From there, we make another unexpected turn into “I Am Music.” A Dixieland ensemble is on hand (shades of August Darnell) to back the track’s irresistible pop-ness. Guest singer Jill Scott here sounds uncannily and bizarrely ike Sarah Cracknell, and indeed the whole track has an ambience not completely unlike that of Saint Etienne – another group of selective archaeologists who unearth remnants of a forgotten/forgettable past and reconstitute their elements to pave the road towards the/a future.

We have two epics to end. Firstly, “Jimi Was A Rock Star” with Erykah Badu giving a career-best performance on vocals. Yes, it’s a tribute to Hendrix, and could easily have derailed into Lenny Kravitz Sidings, but this is blistering stuff which builds up from its anthemic opening chorus to freeform defiance of gravity – phenomenal performances here from Jeff Lee Johnson on guitar (who is superb throughout the whole album) and Dilla on Moog synth, who fly and howl around each other to take the whole track into outer space, though anchored by the steady vocals (this, incidentally, underlines the aesthetic link between Hendrix at the pop/avant border and Pharaoh Sanders at his peak, where songs/chants disperse into orgasmic atonal noise eruptions – see “The Creator Has A Master Plan” off the latter’s 1969 Karma album for cast-iron proof). The finest Hendrix tribute song ever (and a word, by the way, about, of all people, Pino Palladino, who plays bass throughout – he certainly has atoned for those flanged Paul Young years).

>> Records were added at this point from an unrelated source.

compound & symmetry & case & functional & remark & result \\
\hline
clean GaAs(001)-c(4×4)β surface & - & reaction PH3(g) → PH2* + H* (dissociative adsorption) at the two atoms of one dimer (bare As and bare As), dimer in the middle position of its block, in-plane cell area 1.28 nm² & HSE06-D3(BJ)//r2SCAN+rVV10 & r2SCAN+rVV10 missed its lab check on barriers & activation energy from the adsorbed state 2.02 eV; relative energy of the transition state (zero = separated reactants) 1.62 eV; overall barrier height, largest energy difference between any state and a later, higher one 2.02 eV \\
surface reaction HCOOH(ads) → COOH(ads) + H(ads) on Cp-covered Mo(110) (2.3 Cp nm⁻²) & - & slab cell with a surface area of 1.75 nm² & optB88-vdW//rev-vdW-DF2 & not checked against measurements & reaction energy with each species adsorbed separately -0.55 eV \\
AlSc & No. 221 & Al-rich by 0.2 at.% & RPBE + transition-state theory with r2SCAN vibrations & the same calculation in r2SCAN missed its lab check on diffusion in compounds; a lower path may exist & local Arrhenius slope at 300 °C, as an activation energy, of the net-transport (not tracer) diffusivity of Sc 1.42 eV; base-10 logarithm of the net-transport diffusion coefficient of scandium, as distinct from its tracer value, in cm²/s at 100 °C -22.5; base-10 logarithm of the net-transport diffusion coefficient of scandium, as distinct from its tracer value, in cm²/s at 300 °C -16.0; base-10 logarithm of the net-transport diffusion coefficient of scandium, as distinct from its tracer value, in cm²/s at 400 °C -14.1 \\
amorphous multicomponent oxide with In, Ga and Zn cations in a mole ratio of 1:3:6 & - & Zn atom (neighbours O at 1.87, 1.92 and 1.95 Å; nearest metal Zn at 2.86 Å; 2.2 Å from the defect) at an O vacancy (charge +1; the missing O was bonded to 1 Ga and 3 Zn; nearest metals Zn at 1.7 Å, Zn at 1.9 Å, Zn at 2.2 Å, Zn at 2.9 Å and Ga at 2.9 Å) & HSE06 on r2SCAN geometries & not checked against measurements; a learned potential made the glass; the isotropic part lacks core polarization; this form is never the stable one in HSE06 & isotropic ⁶⁷Zn hyperfine coupling constant 92.0 MHz; ⁶⁷Zn HFC tensor principal value of least magnitude 82.0 MHz; intermediate-magnitude principal component of the zinc-67 hyperfine interaction 85.0 MHz; largest-magnitude ⁶⁷Zn A-tensor principal component 108 MHz \\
Calculated properties

Co2HfSi (Fm-3m) was studied in r²SCAN, where its site magnetic moment (max.) equals 1.18 μ_B, its magnetization equals 0.45 T, its abs(P(E_F)) equals 100 % and its energy by which FM order is favored over the best competing order equals 146 meV per magnetic atom.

First-principles data

formula	case	method	volume [A^3/atom]	experimental value
InSb	-1.2% uniaxial strain along [001]	PET-OMat-S (machine-learned potential)	36.4	unstrained InSb (F-43m): volume 33.85 Å³/atom (diffraction)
Compound, System, Method, Remark, Result
interface model of orthorhombic HfO2(100) on a-Al2O3, O atom (bonded to 3 Al at 1.76 to 1.87 Å; 4.9 Å into the amorphous Al2O3 from the interface) in a stack, PBEsol ΔSCF on HSE06 geometries, atoms' shifts narrowly missed their lab check; one small model of the interface; the band offset between the layers probably has the wrong sign, O 1s CLS (ref. mean BE inside o-HfO2) 0.28 eV; initial-state part of the O 1s shift (relative to the mean line inside the orthorhombic HfO2) -0.80 eV; final-state (screening) part of the O 1s shift (relative to the mean line inside the orthorhombic HfO2) 1.08 eV
"clean, 2×1-reconstructed (001) face of silicon", "band of the umbrella of CH3 bonded to Si (one mode per cell) at the reacting site after the step SiH3CH3(g) → SiH2CH3* + H* (at neighbouring atoms of two dimers in one row (bare Ge and bare Ge)), cell covering 2.4 square nanometres", PBEsol, not checked against measurements; the product may have lower forms, IIR per cell (E ⊥ surface) 1.5 km/mol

We end with could in other, easily identifiable, hands have been a mawkish farewell – “Heaven Somewhere.” Beginning with Common musing over the fate of a friend of his who seems about to go to prison for an unspecified crime, he wonders “just how hard is it to do right?” His “friend” advises perusal of Matthew 24. The song then goes into considerations of heaven and goodness, the future of man, etc., with a massed chorus including Blige, Scott, Omar, Bilal and Badu. Again, however, just as you think that this is going to become a hip hop “We Are The World,” the vocals again step out of phase, become disconnected, come at you from all directions – there’s even a cameo from what sounds suspiciously like Prince, the basic influence behind the whole record (indeed, in the cover collage, he is allotted #1) – and the music again articulates what they are really saying. It ends with Common’s dad musing on his idea of heaven – playing with his grandchildren. On that benevolent note, the track, and the record, fade out, leaving us with the music-box we heard at the beginning. Children will continue to be born; life will endure; there are trees in this city.

Little, if anything, on Common’s previous album Like Water For Chocolate could have prepared us for this absolute classic of a record, one which fits in very well next to Phrenology. Hear and absorb them both over the holidays. Albums of the year? Well, more about that later this week, but for now think about the fact that in 2002 we have had two masterpieces of the negative (Fantastic Damage and American Supreme) which have now been counter-balanced by two masterpieces of the positive (Phrenology and Electric Circus). To quote that other great pop visionary Neil Innes: “There are no coincidences…but sometimes, the pattern is more obvious.”